■ **Tasks and exercises**
1. Decide whether each statement agrees with the comments on the new UI, answering yes or no and quoting the words that settle it.
(a) The related issues output now comes with an export feature.
(b) The JIRA interface can be fully customized.
(c) Getting an overview was harder in the old UI.
2. Using the comments on the new UI, give a short answer to each of these, marked with the same letters.
(a) Into what could the related issues output previously be copied and pasted?
(b) What was the system called to which the migration from on-prem TFS was being made?
(c) What do the posts that one commenter wrote explain how to build?

■ **Quoted passage**
=== Begin Enclosure ===

Several products aimed at tech people seem to make this mistake. We are power users, we don't want stuff hidden away. Stop having UX that's designed as if we were trying to browse twitter.

This is spot on, I've been using tfso or devops, brand of the month. I hate the New UI, its really clear that the people are focus on making something that doesn't need to be pretty, pretty at the expense of functionality.

For example, when you go to do a release and you of course want to do release notes, previously you could copy and paste the related issues output into any document.

Now its been CSSified to be big, bubbly, and utterly useless to do anything but look at, and there is no print or export feature.

Looking right at you, JIRA.
If you wouldn't hide certain things within JIRA you would go completely bonkers. JIRA allows you to fully customize the interface regardless.
I also liked the old UI far better. I have trouble finding things and navigating to where I want to go in the new UI. In the old UI it was easier to get an overview and to see where I have to click.
The new UI was useful when it was opt-in and we were migrating from on-prem TFS to what was then called VSTS. It made it easy to tell which system you were using.

I'm more used to the old UI but some features are not easily discoverable. I wrote some posts on how to build branches and pull requests as it's not obvious: https://unop.uk/build-and-release-all-pull-request-merge-res...

=== End Enclosure ===

■ **Source material**
=== Begin Enclosure ===

Computed properties of HgMgS2 (Cm)

This crystal was built from HgZnS2 (Cm; itself made from ZnS by substitution) by replacing Zn by Mg.

Method
We optimised the atoms and lattice with plane-wave PBE, keeping the symmetry. We then ran r2SCAN on the result. For comparison we relaxed it with the machine-learned potential PET-OMAD-S.

Computing times, on virtual CPUs of a shared Intel Xeon (Granite Rapids) server
Method | k-points | One run
PBE | 6×6×3 | 3.1 min on 1 CPU
r2SCAN | 6×6×3 | 4.9 min on 1 CPU
PET-OMAD-S | n/a | under 1 s on 1 CPU
One run is the wall time to compute the 12-atom cell from scratch, at fixed geometry with those k-points, plus any analysis of its bands, orbitals and charges, which differs between methods.

Spin-orbit coupling is left out of the properties listed below, though the crystal holds Hg. The formation energy's elemental references include the S8 molecule.

Properties
Property | Method and value
Band gap (eV) | PBE gives 0.95, r2SCAN gives 1.30
Formation energy (eV/atom) | PBE gives −0.785, PET-OMAD-S gives −0.801
Volume per atom (Å³) | PBE gives 24.91, PET-OMAD-S gives 23.85
Bulk modulus (GPa) | PET-OMAD-S gives 57

In PBE the gap is direct; the valence edge is mainly S p; the conduction edge is mainly Hg s and S s.

Stability
At 0 K, PET-OMAD-S finds no imaginary vibration in a supercell of 24 atoms.

Structure
data_HgMgS2
_symmetry_space_group_name_H-M 'Cm'
_symmetry_Int_Tables_number 8
_cell_length_a 15.252
_cell_length_b 4.151
_cell_length_c 9.793
_cell_angle_alpha 90
_cell_angle_beta 105.35
_cell_angle_gamma 90
loop_
_atom_site_label
_atom_site_fract_x
_atom_site_fract_y
_atom_site_fract_z
S1 0.0071 0 0.6477
S2 0.7418 0 0.5904
S3 0.3497 0 0.3296
S4 0.0695 0 0.2791
S5 0.6801 0 0.984
S6 0.4033 0 0.9191
Mg1 0.8882 0 0.7773
Mg2 0.2232 0 0.4459
Mg3 0.9407 0 0.3898
Hg1 0.6105 0 0.712
Hg2 0.5548 0 0.1167
Hg3 0.2811 0 0.0586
Crystal record: Mg2Hg4S2TeSe3 (Cm)

Mg2Hg4S2TeSe3 was derived from PbCd2STe2 (P3m1; itself made from CdTe by substitution) by replacing Cd by Hg, then replacing Pb by Mg, then replacing 75% of the Te by Se in an ordered pattern.

Structure relaxed by PBEsol in the program VASP. Also run on that structure: the hybrid HSE06 (VASP). Relaxed separately: the machine-learned potential MACE-MPA-0.

Computing times, on virtual CPUs of a shared Intel Xeon server
Method | k-points | One run
PBEsol (VASP) | 5×5×5 | 3.5 min on 2 CPUs
HSE06 (VASP) | 3×3×3 | 5.1 min on 16 CPUs
MACE-MPA-0 | n/a | under 1 s on 1 CPU
One run is the wall time to compute the 12-atom cell from scratch, at fixed geometry with those k-points, plus any analysis of its bands, orbitals and charges, which differs between methods.

Spin-orbit coupling is left out of the properties listed below, though the crystal holds Hg and Te. The formation energy's elemental references include the S8 molecule.

Property | PBEsol | HSE06 | MACE-MPA-0
Band gap (eV) | 0.00 | 0.47 | n/a
Formation energy (eV/atom) | −0.536 | n/a | −0.538
Volume per atom (Å³) | 27.62 | n/a | 29.32
Bulk modulus (GPa) | n/a | n/a | 39

It has no band gap in PBEsol.

At 0 K, MACE-MPA-0 finds no imaginary vibration in a supercell of 24 atoms. Its PBEsol energy of mixing from MgHg2STe2 and MgHg2SSe2 in the P3m1 structure is −4 meV/atom.

data_Mg2Hg4S2TeSe3
_symmetry_space_group_name_H-M 'Cm'
_symmetry_Int_Tables_number 8
_cell_length_a 22.112
_cell_length_b 4.293
_cell_length_c 7.398
_cell_angle_alpha 90
_cell_angle_beta 109.3
_cell_angle_gamma 90
loop_
_atom_site_label
_atom_site_fract_x
_atom_site_fract_y
_atom_site_fract_z
S1 0.5334 0 0.8653
S2 0.0332 0 0.3673
Hg1 0.6565 0 0.9877
Hg2 0.1548 0 0.4931
Hg3 0.3305 0 0.9928
Hg4 0.8467 0 0.5157
Se1 0.3835 0 0.3742
Se2 0.8822 0 0.8905
Se3 0.2041 0 0.8714
Te1 0.7116 0 0.3797
Mg1 0.0067 0 0.0069
Mg2 0.5068 0 0.5053

Mg has 3 S at 2.53 to 2.54 and 1 Se at 2.58 to 2.60 Å.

Computed properties of BaNbMnAs2 (I-4m2)

The starting structure is that of BaCr2As2 (I4/mmm), with Cr replaced by equal parts of Nb and Mn in one ordered arrangement.

PBEsol: plane-wave DFT (Quantum ESPRESSO), gave the structure
PET-OMat-S: machine-learned potential, relaxed for itself

Computing times, on virtual CPUs of a shared server
Method | k-points | One run
PBEsol (Quantum ESPRESSO) | 9×9×9 | 70 s on 8 CPUs
PET-OMat-S | n/a | under 1 s on 1 CPU
One run is the wall time to compute the 5-atom cell from scratch, at fixed geometry with those k-points, plus any analysis of its bands, orbitals and charges, which differs between methods.

The density of states is a broadened average over interpolated bands, and can be 20% or more from the value at the Fermi level itself. The formation energy's elemental references include antiferromagnetic fcc Mn. The spins were started parallel, and another order may lie lower.

{"space_group": "I-4m2 (No. 119)", "abc_angstrom": [3.981, 3.981, 13.725], "angles": [90, 90, 90], "sites": [["Mn", "2c", 0, 0.5, 0.25], ["As", "4e", 0, 0, 0.3658], ["Nb", "2d", 0.5, 0, 0.25], ["Ba", "2a", 0, 0, 0]]}

Property | Method and value
Formation energy (eV/atom) | PBEsol gives −0.665, PET-OMat-S gives −0.658
Spin moment per atom (μB) | PBEsol gives 0.41
Volume per atom (Å³) | PBEsol gives 21.75, PET-OMat-S gives 22.97
Bulk modulus (GPa) | PET-OMat-S gives 56
Density of states at E_F (states/eV per atom) | PBEsol gives 0.49

It has no band gap in PBEsol, and the states at the Fermi level are mainly Mn d and Nb d.

At 0 K, PET-OMat-S finds no imaginary vibration in a supercell of 20 atoms.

=== End Enclosure ===

■ **Solutions below**
1.
(a) No: "there is no print or export feature"
(b) Yes: "JIRA allows you to fully customize the interface"
(c) No: "In the old UI it was easier to get an overview"

2.
(a) Any document
(b) VSTS
(c) Branches and pull requests